# Problem requirements:
From the entries below, retype only the lines from the one with "DFT results" through the one with "1. As2 Mo3 P6", exactly as written.

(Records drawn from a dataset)
———

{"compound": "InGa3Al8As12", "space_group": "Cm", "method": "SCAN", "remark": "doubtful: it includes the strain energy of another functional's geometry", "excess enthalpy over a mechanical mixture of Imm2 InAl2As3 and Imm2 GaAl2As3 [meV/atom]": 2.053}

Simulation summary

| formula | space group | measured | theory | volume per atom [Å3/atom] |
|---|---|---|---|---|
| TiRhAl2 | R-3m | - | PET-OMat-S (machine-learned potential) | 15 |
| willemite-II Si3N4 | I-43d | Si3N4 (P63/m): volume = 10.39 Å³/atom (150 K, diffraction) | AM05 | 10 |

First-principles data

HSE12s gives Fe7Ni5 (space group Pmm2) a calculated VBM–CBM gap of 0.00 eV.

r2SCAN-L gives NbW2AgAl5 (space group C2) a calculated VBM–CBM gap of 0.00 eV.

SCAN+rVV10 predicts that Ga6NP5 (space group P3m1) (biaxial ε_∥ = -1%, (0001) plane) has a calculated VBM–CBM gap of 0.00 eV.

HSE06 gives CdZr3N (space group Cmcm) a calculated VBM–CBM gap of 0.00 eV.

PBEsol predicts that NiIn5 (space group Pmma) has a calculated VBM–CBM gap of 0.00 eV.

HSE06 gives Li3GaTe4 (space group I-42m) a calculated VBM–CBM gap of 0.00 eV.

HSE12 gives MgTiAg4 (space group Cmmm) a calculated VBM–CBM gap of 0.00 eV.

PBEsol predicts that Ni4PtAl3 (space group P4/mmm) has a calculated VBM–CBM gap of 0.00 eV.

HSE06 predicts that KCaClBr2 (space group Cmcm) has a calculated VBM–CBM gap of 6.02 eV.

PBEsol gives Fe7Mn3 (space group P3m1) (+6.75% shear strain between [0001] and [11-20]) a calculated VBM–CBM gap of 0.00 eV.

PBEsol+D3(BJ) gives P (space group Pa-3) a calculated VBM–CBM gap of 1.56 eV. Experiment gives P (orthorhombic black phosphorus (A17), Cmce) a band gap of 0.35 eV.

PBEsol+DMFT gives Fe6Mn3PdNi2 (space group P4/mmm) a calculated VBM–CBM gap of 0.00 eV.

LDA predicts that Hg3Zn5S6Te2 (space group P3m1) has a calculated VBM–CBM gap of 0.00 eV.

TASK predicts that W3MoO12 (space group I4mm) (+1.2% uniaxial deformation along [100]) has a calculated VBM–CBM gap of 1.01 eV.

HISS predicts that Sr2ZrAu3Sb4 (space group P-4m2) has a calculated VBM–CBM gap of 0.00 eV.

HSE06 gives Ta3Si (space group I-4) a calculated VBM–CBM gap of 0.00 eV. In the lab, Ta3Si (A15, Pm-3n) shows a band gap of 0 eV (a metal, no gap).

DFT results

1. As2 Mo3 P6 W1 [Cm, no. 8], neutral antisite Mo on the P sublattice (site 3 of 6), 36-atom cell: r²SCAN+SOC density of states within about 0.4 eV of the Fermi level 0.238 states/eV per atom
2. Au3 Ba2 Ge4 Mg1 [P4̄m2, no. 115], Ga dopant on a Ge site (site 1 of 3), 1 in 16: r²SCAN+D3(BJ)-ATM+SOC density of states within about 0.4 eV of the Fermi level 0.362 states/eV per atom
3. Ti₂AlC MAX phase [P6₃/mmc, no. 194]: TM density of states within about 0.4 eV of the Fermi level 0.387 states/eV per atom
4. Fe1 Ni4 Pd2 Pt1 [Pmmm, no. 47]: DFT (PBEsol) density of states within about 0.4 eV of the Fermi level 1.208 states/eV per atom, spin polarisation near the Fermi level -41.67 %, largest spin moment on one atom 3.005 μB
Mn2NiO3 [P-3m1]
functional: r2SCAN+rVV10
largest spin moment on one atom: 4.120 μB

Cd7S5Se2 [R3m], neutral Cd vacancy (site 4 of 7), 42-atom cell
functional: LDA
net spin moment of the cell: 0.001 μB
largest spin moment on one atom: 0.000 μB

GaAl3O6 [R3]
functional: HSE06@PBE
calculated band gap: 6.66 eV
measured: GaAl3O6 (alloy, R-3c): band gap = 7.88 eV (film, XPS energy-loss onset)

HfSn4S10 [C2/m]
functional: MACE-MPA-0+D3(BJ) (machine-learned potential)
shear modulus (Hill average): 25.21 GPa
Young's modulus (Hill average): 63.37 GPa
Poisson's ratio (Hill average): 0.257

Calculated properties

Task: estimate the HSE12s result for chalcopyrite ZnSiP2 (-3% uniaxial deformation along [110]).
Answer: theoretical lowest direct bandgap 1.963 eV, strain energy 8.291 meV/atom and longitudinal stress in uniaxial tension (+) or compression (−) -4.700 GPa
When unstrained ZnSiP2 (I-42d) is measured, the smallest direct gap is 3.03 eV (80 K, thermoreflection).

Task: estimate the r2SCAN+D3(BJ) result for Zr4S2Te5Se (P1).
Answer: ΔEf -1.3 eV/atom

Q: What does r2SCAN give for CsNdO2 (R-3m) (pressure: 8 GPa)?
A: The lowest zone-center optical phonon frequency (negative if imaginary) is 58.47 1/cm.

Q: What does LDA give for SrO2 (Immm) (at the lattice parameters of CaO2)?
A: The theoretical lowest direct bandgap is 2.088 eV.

———

# Exercise result:
DFT results

1. As2 Mo3 P6 W1 [Cm, no. 8], neutral antisite Mo on the P sublattice (site 3 of 6), 36-atom cell: r²SCAN+SOC density of states within about 0.4 eV of the Fermi level 0.238 states/eV per atom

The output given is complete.